ANNAPOLIS – In response to complaints from citizens about County Executive Rushern Baker III’s budget proposal, Senator C. Anthony Muse has drafted legislation to cap property tax increases unless the school system cannot fund its maintenance of effort (MOE) requirement. The county must find a way to generate revenue without working around a cap on […]
ANNAPOLIS – In response to complaints from citizens about County Executive Rushern Baker III’s budget proposal, Senator C. Anthony Muse has drafted legislation to cap property tax increases unless the school system cannot fund its maintenance of effort (MOE) requirement.
The county must find a way to generate revenue without working around a cap on property taxes created by an initiative, the Tax Reform Initiative by Marylanders (TRIM). The tax cap exists in the county’s charter mandating that any proposed property tax increase be approved by citizen vote, Muse said.
“What I did was craft a bill with what I think is a win-win situation,” Muse said. “All of us, including the county executive, campaigned on the promise that we would not overturn TRIM. The citizens would have to do that. So my word is on the line with everyone else’s.”
Muse said he also crafted the bill because of the loophole Senate Bill 848 created for the property tax raises. The bill gives the county government the authority to raise property taxes under specified circumstances in order to meet the county’s per-pupil funding requirements.
“This is not what we intended Senate Bill 848 to be used for, which (citizens) are interpreting removes TRIM,” Muse said.

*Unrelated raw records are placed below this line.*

H 10.588 5.939 1.083
C 4.481 8.05 1.162
C 7.005 1.784 1.499
C 9.57 5.907 1.486
H 10.598 10.98 1.461
H 6.064 1.23 1.62
Si 6.918 3.7 1.678
C 5.336 4.805 1.669
Si 5.819 6.732 1.729
O 8.059 9.318 1.681
H 0.344 2.861 1.79
C 10.188 2.969 1.81
H 0.907 7.384 1.772
H 2.989 5.924 2
H 9.404 6.872 1.965
H 2.903 11.173 1.956
C 2.509 10.173 2.181
H 7.625 1.432 2.337
H 9.845 2.061 2.323
O 7.621 10.151 2.474
H 4.855 4.51 2.61
Si 3.864 8.978 2.645
Si 9.55 4.499 2.722
H 10.239 8.492 2.753
H 7.675 7.569 3.046
H 1.843 10.289 3.045
C 7.782 4.213 3.304
H 4.673 1.071 3.388
C 6.705 7.17 3.38
H 3.158 7.859 3.371
H 9.348 0.144 3.838
C 10.436 8.174 3.78
H 7.82 3.307 3.937
H 10.482 4.785 3.852
H 10.239 7.107 3.881
H 0.57 8.223 3.914
C 4.993 9.656 3.921
H 4.619 5.562 4
H 0.176 10.853 3.982
H 2.162 1.405 4.129
H 5.32 2.736 4.316
H 7.551 0.479 4.438
Si 7.01 5.622 4.364
Si 5.111 0.197 4.505
C 10.128 11.002 4.497
Si 6.216 8.492 4.684
C 5.187 5.349 4.915
Si 9.616 9.287 5.016
H 2.656 3.676 5.08
C 6.788 0.618 5.21
H 9.243 5.787 5.228
H 2.472 9.018 5.302
H 2.912 6.636 5.384
H 6.821 1.671 5.494
Si 4.971 3.603 5.46
C 7.784 9.12 5.51
Si 3.88 9.487 5.465
Si 2.509 1.383 5.581
H 9.83 2.275 5.609
H 0.993 5.761 5.85
C 8.291 5.942 5.755
C 3.843 0.12 5.912
C 3.135 3.165 5.946
Si 10.159 0.901 6.082
H 0.287 4.168 6.09
Si 4.219 6.463 6.085
H 1.326 10.824 6.107
C 5.008 8.141 6.231
C 1.052 0.647 6.517
Si 7.419 10.733 6.52
C 0.814 4.983 6.602
Si 8.417 7.709 6.634
H 0.109 8.001 6.723
C 10.111 8.652 6.723
C 6.261 3.65 6.823
Si 7.935 4.546 7.052
H 6.493 2.649 7.195
Si 2.418 4.314 7.318
H 9.996 3.079 7.394
H 0.142 5.384 7.368
C 8.955 0.276 7.456
H 5.308 1.615 7.514
Si 4.528 0.386 7.599
C 3.811 5.553 7.678
C 5.984 10.383 7.823
C 9.107 3.289 7.995
H 1.373 7.095 8
Si 5.74 8.482 7.954
H 2.815 9.418 8.046
Si 9.933 9.978 8.1
Si 5.128 4.296 8.188
Si 1.378 0.636 8.346
C 7.469 7.754 8.261
H 0.536 1.75 8.82
H 9.511 3.9 8.81
Si 7.728 5.957 8.81
C 3.226 0.854 8.935
Si 8.683 1.621 8.852
C 1.685 7.308 9.027
C 0.524 10.417 9.018
C 2.153 3.677 9.078
Si 3.408 6.562 9.23
Si 1.888 9.153 9.214
Si 3.74 2.697 9.343
H 1.226 3.148 9.271
Si 8.198 9.144 9.418
C 6.277 4.924 9.496
C 4.851 7.764 9.495
Si 6.561 10.896 9.512
H 2.111 4.579 9.698
H 10.009 5.343 9.737
H 0.954 6.838 9.69
C 7.037 1.488 9.776
H 9.625 7.047 9.942
C 9.202 6.04 9.968
Si 6.539 3.272 10.401
Si 5.572 6.295 10.505
Si 3.467 0.034 10.637
C 9.544 1.428 10.613
H 8.645 8.64 10.738
Si 10.945 0.234 10.78
C 2.735 9.605 10.781
C 5.29 10.552 10.831
C 4.772 2.866 10.938
H 1.216 0.969 10.988
H 10.647 3.939 10.986
C 3.784 5.785 10.955
Si 4.476 8.864 11.005
Si 7.878 1.01 11.432

A cell of the film with one added O2 (44 C, 60 H, 2 O and 40 Si atoms, net moment 2 μB), relaxed in r2SCAN+rVV10:
146
Lattice="10.943 0.0954 0.0464 0.0958 11.2304 -0.11 0.0471 -0.1086 11.5707" pbc="T T T"
H 4.72 2.098 0.006
Si 9.598 3.096 0.046
H 0.739 7.305 0.019
C 7.871 3.943 0.069
Si 8.387 5.733 0.054
H 7.166 7.883 0.107
H 7.898 10.864 0.088
H 3.065 1.068 0.166
C 6.882 6.826 0.214
H 5.603 11.005 0.226
Si 4.013 4.355 0.35
H 10.068 9.669 0.402
C 10.857 10.413 0.558
Si 1.587 9.5 0.695
Si 3.087 6.884 0.797
C 1.397 7.652 0.82
H 2.752 3.856 0.976
H 10.593 5.894 1.124
C 4.495 8.072 1.137
C 6.97 1.774 1.5
C 9.569 5.875 1.513
H 10.614 10.982 1.465
H 6.02 1.23 1.592
Si 6.887 3.69 1.676
C 5.32 4.814 1.655
Si 5.816 6.74 1.716
H 0.306 2.822 1.829
C 10.15 2.937 1.838
H 0.936 7.363 1.768
H 3.076 5.947 1.934
H 9.409 6.84 1.992
H 2.891 11.17 1.951
C 2.507 10.166 2.176
H 7.566 1.401 2.349
H 9.797 2.028 2.341
H 4.83 4.522 2.593
Si 3.877 8.983 2.628
Si 9.497 4.463 2.745
H 10.181 8.497 2.732
H 7.66 7.618 3.012
H 1.844 10.275 3.043
O 1.918 4.205 3.301
C 7.729 4.2 3.303
H 4.658 1.086 3.39
C 6.704 7.188 3.361
H 3.188 7.85 3.35
O 1.628 5.381 3.513
H 9.34 0.15 3.831
C 10.416 8.186 3.754
H 7.757 3.301 3.946
H 10.342 4.724 3.935
H 10.229 7.118 3.868
H 0.554 8.244 3.85
C 5.001 9.669 3.904
H 4.606 5.555 3.993
H 0.171 10.866 3.972
H 2.174 1.432 4.144
H 5.305 2.736 4.326
H 7.535 0.425 4.401
Si 6.999 5.633 4.352
Si 5.106 0.207 4.498
C 10.124 11.011 4.49
Si 6.219 8.504 4.671
C 5.178 5.353 4.909
Si 9.616 9.295 5.006
H 2.672 3.657 5.139
C 6.794 0.615 5.185
H 9.234 5.796 5.213
H 2.482 9.017 5.277
H 6.863 1.675 5.438
H 2.906 6.652 5.4
Si 3.888 9.49 5.449
Si 4.975 3.606 5.473
C 7.786 9.127 5.499
Si 2.516 1.385 5.597
H 9.833 2.286 5.612
C 8.283 5.947 5.745
C 3.846 0.117 5.909
H 0.981 5.817 5.942
C 3.155 3.151 5.997
Si 10.158 0.909 6.078
H 0.31 4.197 6.068
Si 4.221 6.471 6.082
H 1.323 10.825 6.11
C 5.016 8.147 6.219
C 1.05 0.648 6.518
Si 7.422 10.74 6.509
C 0.819 4.987 6.636
Si 8.42 7.714 6.623
H 0.114 8.007 6.711
C 10.115 8.656 6.711
C 6.274 3.655 6.823
Si 7.946 4.55 7.051
H 6.506 2.65 7.188
Si 2.428 4.316 7.342
H 10.007 3.08 7.416
H 0.136 5.322 7.424
C 8.955 0.28 7.451
H 5.31 1.619 7.508
Si 4.53 0.389 7.595
C 3.825 5.558 7.675
C 5.992 10.389 7.812
Si 5.752 8.49 7.94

Muse said his bill is a win-win for both the county government and his citizens because in a circumstance where MOE funding cannot be reached because of an economic downturn, the bill would allow the county to raise taxes to a level that would help them meet the requirements, but no more than is required.
“It does not do what his proposal is doing. His proposal is saying above and beyond and in an unlimited way and for a duration of time that is forever,” Muse said. “That we can now come back and, in spite of TRIM, we can raise taxes above and beyond. I don’t think you need to put that on people at this point. I think this is bad for our county.”

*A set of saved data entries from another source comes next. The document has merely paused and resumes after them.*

As 2.754 8.27 15.25
As 2.721 2.707 15.519
Ru 5.859 0.543 15.619
Ru 0.582 1.305 15.698
Ru 7.144 0.269 7.935
As 1.365 9.158 8.19
Ru 7.754 4.543 8.293
Y 6.71 7.709 8.85
Ru 6.599 2.356 9.021
As 5.193 0.035 9.231
As 1.871 5.14 9.236
Ru 3.937 6.507 9.348
As 5.741 4.967 9.433
Ru 3.482 9.353 9.37
Ru 0.946 2.93 9.779
Ru 3.761 3.579 9.86
Ru 1.38 7.466 9.939
As 2.697 1.281 10.076
Y 8.041 0.02 10.667
Ru 7.964 5.229 10.935
Ru 5.037 1.564 11.228
Ru 5.753 9.157 11.249
As 7.216 2.846 11.345
As 3.591 7.88 11.313
Ru 6.397 5.254 16.05
As 8.139 9.427 16.117
Y 5.454 8.127 16.686
Ru 4.928 2.93 16.905
As 4.061 0.497 17.144
Ru 2.583 6.942 17.247
As 0.509 5.617 17.331
Ru 2.262 9.822 17.258
Ru 2.436 4.015 17.52
As 4.444 5.385 17.536
Ru 7.709 3.296 17.65
Ru 8.25 8.022 18.095
As 1.434 1.788 18.198
Y 6.781 0.547 18.438
Ru 6.569 5.745 18.732
Ru 3.801 1.918 19.041
Ru 4.472 9.721 19.132
As 5.866 3.375 19.229
As 2.341 8.386 19.222
Ru 4.325 6.984 19.382
As 6.36 8.223 19.601

A (30-31) slab (24 As, 36 Ru and 6 Y atoms), relaxed in r2SCAN with the first 26 atoms held:
66
Lattice="7.126 0 0 3.563 13.0447 0 0 0 26.7893" pbc="T T F"
Ru 7.126 6.235 11.275
Ru 4.961 8.105 11.841
Ru 9.291 8.105 11.841
As 3.563 10.253 11.89
Ru 3.563 3.584 12.162
As 2.022 5.615 12.43
As 5.104 5.615 12.43
Y 7.126 3.375 12.552
As 7.126 12.072 12.552
Ru 2.146 1.101 12.737
Ru 4.98 1.101 12.737
Ru 7.126 9.61 13.087
As 7.126 0.583 13.702
Ru 4.961 11.48 13.653
Ru 9.291 11.48 13.653
Ru 3.563 6.959 13.974
As 5.104 8.99 14.242
As 9.148 8.99 14.242
As 3.563 2.402 14.364
Y 7.126 6.75 14.364
Ru 2.146 4.476 14.55
Ru 4.98 4.476 14.55
Ru 7.126 12.985 14.899
Ru 1.398 1.811 15.465
Ru 5.728 1.811 15.465
As 7.126 3.958 15.515
Ru 7.125 0.373 8.314
Ru 7.109 9.851 8.742
As 5.49 11.999 8.801
As 8.758 12 8.804
As 7.127 5.232 8.991
Y 3.562 9.627 9.088
Ru 5.777 7.418 9.186
Ru 8.475 7.418 9.187
Ru 7.127 2.66 9.411
As 3.563 6.761 9.887
Ru 2.127 4.683 10.16
Ru 5 4.682 10.16
Ru 3.564 0.189 10.309
As 2.068 2.203 10.532
As 5.057 2.204 10.532
As 7.126 8.682 10.81
Ru 5.703 10.767 10.914
Ru 8.545 10.761 10.913
Y 3.561 12.987 10.921
Ru 3.609 10.373 15.847
As 9.165 12.397 16.023
As 5.076 12.448 16.06
As 3.553 5.829 16.226
Y 6.992 10.193 16.178
Ru 4.979 7.86 16.412
Ru 9.264 7.883 16.393
Ru 3.563 3.351 16.694
Ru 5.717 5.111 17.109
Ru 8.518 5.115 17.119
As 7.1 7.09 17.46
Ru 7.095 0.804 17.601
Y 3.617 0.636 17.794
As 1.517 2.772 17.828
As 5.611 2.78 17.853
As 3.959 9.273 18.103
Ru 8.624 9.21 18.247
Ru 4.97 11.463 18.202
Ru 9.391 11.459 18.196
Ru 6.28 8.958 18.766
As 7.118 11.174 19.308

A (30-31) slab (24 As, 36 Ru and 6 Y atoms), relaxed in r2SCAN with the first 26 atoms held:
66
Lattice="7.126 0 0 3.563 13.0447 0 0 0 25.9019" pbc="T T F"
As 7.126 0.583 11.003
Ru 4.961 11.48 10.953
Ru 9.291 11.48 10.953
Ru 3.563 6.959 11.275
As 5.104 8.99 11.542
As 9.148 8.99 11.542
As 3.563 2.402 11.665
Y 7.126 6.75 11.665
Ru 2.146 4.476 11.85
Ru 4.98 4.476 11.85
Ru 7.126 12.985 12.2
Ru 1.398 1.811 12.766
Ru 5.728 1.811 12.766
As 7.126 3.958 12.815
Ru 3.563 10.335 13.087
As 5.104 12.365 13.355
As 9.148 12.365 13.355
As 3.563 5.777 13.477
Y 7.126 10.125 13.477
Ru 2.146 7.851 13.662
Ru 4.98 7.851 13.662
Ru 3.563 3.315 14.012
Ru 5.728 5.186 14.578
Ru 8.524 5.186 14.578
As 7.126 7.333 14.627
Ru 7.126 0.665 14.899
Ru 3.563 0.004 7.828
As 2.187 2.15 7.874
As 4.939 2.149 7.874
As 7.126 8.785 8.004
Y 3.563 12.985 8.179
Ru 5.758 10.827 8.314
Ru 8.494 10.827 8.314
Ru 7.126 6.474 8.755
As 3.563 10.162 9.025
Ru 4.985 8.104 9.308
Ru 9.267 8.104 9.308
Ru 3.563 3.571 9.467
As 2.056 5.585 9.645
As 5.069 5.585 9.645
Y 7.126 3.387 9.85
Ru 2.138 1.098 10.026
Ru 4.988 1.097 10.026
As 7.126 12.054 9.969
Ru 7.126 9.633 10.374
As 1.536 2.728 15.144
As 5.59 2.728 15.144
Y 3.563 0.394 15.373
As 3.563 9.172 15.358
Ru 4.971 11.223 15.477
Ru 9.28 11.223 15.477
Ru 3.563 6.686 15.818
Ru 5.714 8.488 16.29
Ru 8.538 8.488 16.29
As 7.126 10.484 16.512
Ru 7.126 4.081 16.705
Y 3.563 3.902 16.946
As 5.609 6.097 16.948
As 8.643 6.097 16.948
As 3.563 12.755 17.134
Ru 1.42 1.659 17.236
Ru 5.706 1.659 17.236
Ru 3.563 10.478 17.641
Ru 5.791 12.027 17.876
Ru 8.461 12.027 17.876
As 3.563 1.109 18.296

A (11-22) slab (28 As, 42 Ru and 7 Y atoms), relaxed in r2SCAN:
77
Lattice="8.0905 0 0 0 12.3426 0 0 0 27.4551" pbc="T T F"
As 0.943 11.066 7.733
Ru 1.034 1.114 7.872
Ru 4.388 9.332 8.345
As 3.059 2.031 8.685
As 7.239 2.281 8.688
Ru 7.165 9.85 8.739
Y 3.013 6.354 8.873
Ru 3.028 11.837 8.875
Ru 1.88 9.479 9.342
As 5.793 5.148 9.37
Ru 5.854 7.533 9.424
As 5.393 11.257 9.476
Ru 5.259 1.308 9.637
Ru 1.141 3.214 9.801
Ru 4.013 3.764 10.225
As 0.018 8.17 10.235
Ru 7.999 5.689 10.416
Y 8.047 12.294 10.351
As 4.012 8.536 10.521
Ru 2.829 1.273 11.045
Ru 6.775 3.32 10.987
As 2.687 11.185 11.159
As 2.214 4.971 11.298
Ru 2.107 7.38 11.355
Ru 6.249 9.522 11.367
As 4.958 2.075 12.004
Ru 0.903 9.855 12.042
Ru 5 11.918 11.96
As 0.901 2.331 12.07
Y 4.929 6.116 12.067
Ru 7.742 7.425 12.681
Ru 3.747 9.484 12.732
As 7.638 5.009 12.767
As 7.214 11.199 13.02
Ru 7.107 1.256 13.073
Ru 3.067 3.317 13.054
Ru 5.859 3.696 13.728
Ru 1.814 5.736 13.728
As 1.814 8.228 13.728
As 5.859 8.501 13.728
Y 1.814 12.333 13.728
Ru 4.611 1.256 14.382
Ru 0.561 3.317 14.401
As 4.504 11.199 14.435
As 4.08 5.009 14.688
Ru 7.971 9.484 14.723
Ru 3.976 7.425 14.774
As 2.727 2.331 15.385
Y 6.789 6.116 15.388
Ru 2.725 9.855 15.413
As 6.761 2.075 15.451
Ru 6.719 11.918 15.495
Ru 1.521 7.38 16.1
Ru 5.469 9.522 16.088
As 1.414 4.971 16.157
As 0.941 11.185 16.296
Ru 0.799 1.273 16.41
Ru 4.943 3.32 16.468
As 7.706 8.536 16.934
Ru 3.72 5.689 17.039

Muse said citizens are currently dealing with decreasing property values, foreclosures and other issues and they do not need any more pressure to keep their homes.

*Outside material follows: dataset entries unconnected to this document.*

76
Lattice="-10.073 5.8194 -0.0206 -10.073 -5.8194 -0.0206 -3.3319 5.8194 12.7483" pbc="T T T"
Al -13.471 -3.846 0
Al -10.068 -1.898 -0.015
Al -13.455 0.028 -0.003
Al -10.131 1.904 -0.016
Al -3.43 -1.929 0.052
H -9.99 5.855 1.176
Al -7.775 2.056 1.913
P -6.661 4.017 2.315
P -10.101 -1.947 2.363
P -13.453 0.03 2.384
P -6.716 0.018 2.435
P -10.091 1.948 2.444
P -16.807 1.974 2.36
P -3.358 1.973 2.391
P -13.447 3.886 2.401
P -10.087 5.839 2.587
Al -7.884 -1.935 3.146
Al -11.229 -3.827 3.22
Al -14.539 -1.921 3.153
Al -11.238 -0.057 3.17
Al -4.44 0.042 3.161
Al -17.884 0.053 3.18
Al -14.586 1.959 3.177
Al -11.237 3.895 3.246
Al -8.701 0.9 4.491
P -18.019 3.752 5.522
P -14.382 5.858 5.522
P -11.196 0.032 5.576
P -14.572 1.955 5.561
P -11.216 3.93 5.613
P -4.476 3.87 5.574
P -7.885 5.807 5.582
P -11.186 7.796 5.598
H -15.73 5.964 5.943
H -17.266 4.826 6.037
Al -13.461 0.038 6.393
Al -16.785 1.891 6.385
Al -13.442 3.857 6.403
Al -10.113 5.856 6.443
Al -13.385 7.805 6.427
Al -10.145 -1.917 6.46
Al -10.123 2.02 6.45
Al -6.592 4.129 6.502
H -16.816 5.966 7.539
P -16.803 1.949 8.744
P -13.422 0.01 8.77
P -10.078 1.955 8.794
P -20.175 3.912 8.809
P -13.433 3.894 8.76
P -6.736 3.875 8.8
P -10.085 5.839 8.825
P -13.416 7.769 8.801
P -16.798 5.851 8.946
Al -14.559 1.956 9.493
Al -4.471 3.894 9.538
Al -17.933 3.858 9.559
Al -11.204 3.891 9.578
Al -14.504 5.827 9.581
Al -7.838 5.845 9.577
Al -11.184 7.786 9.592
Al -11.199 0.038 9.671
Al -7.884 1.979 9.653
P -14.614 2.095 11.867
P -17.866 3.908 11.922
P -14.634 9.585 11.902
P -11.175 3.879 11.958
P -14.545 5.824 11.955
P -7.789 5.846 11.96
P -21.423 5.878 11.968
P -17.923 7.786 11.99
P -11.141 7.805 12.116
H -13.816 1 12.272
H -13.863 10.672 12.338
Al -20.096 4.134 12.641
Al -10.005 5.751 12.731
Al -20.191 7.698 12.707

Many homes in Prince George’s County are undervalued and citizens are under water on payments on their homes, Muse said. If more taxes are added to the payments constituents already have to make, he said, it will be difficult for citizens to continue to recover.
“This is devastating. The timing is wrong,” Muse said. “I hear the county executive when he says we need to invest in schools. But I also hear the voice of the citizens when they say ‘we aren’t making it.’”
At a County Council public hearing, county resident Joyce Thorpe said she used to be a proud resident of the county until she saw the increases in property and personal taxes for the citizens.
“Prince George’s County is the number one county for foreclosures in Maryland. Homeowners are struggling to hold on to their homes,” Thorpe said.
Bringing gaming back to Maryland, building Fed Ex field and bringing MGM to the county are all supposed to be funding the school system, Thorpe said, but it does not seem the funding is being used for the school system.
“Once again, we are being educated to death. I’m asking to stop the tax and spend mentality and find other ways to close the budget shortfall,” Thorpe said. “Please stop the education explanation for taxing and spending.”
Scott Peterson, spokesman for Baker, said the county administration will continue to move forward with their efforts to fund the school system.
“We continue to move forward and share the merits of this important investment in our school, our children and our county,” Peterson said.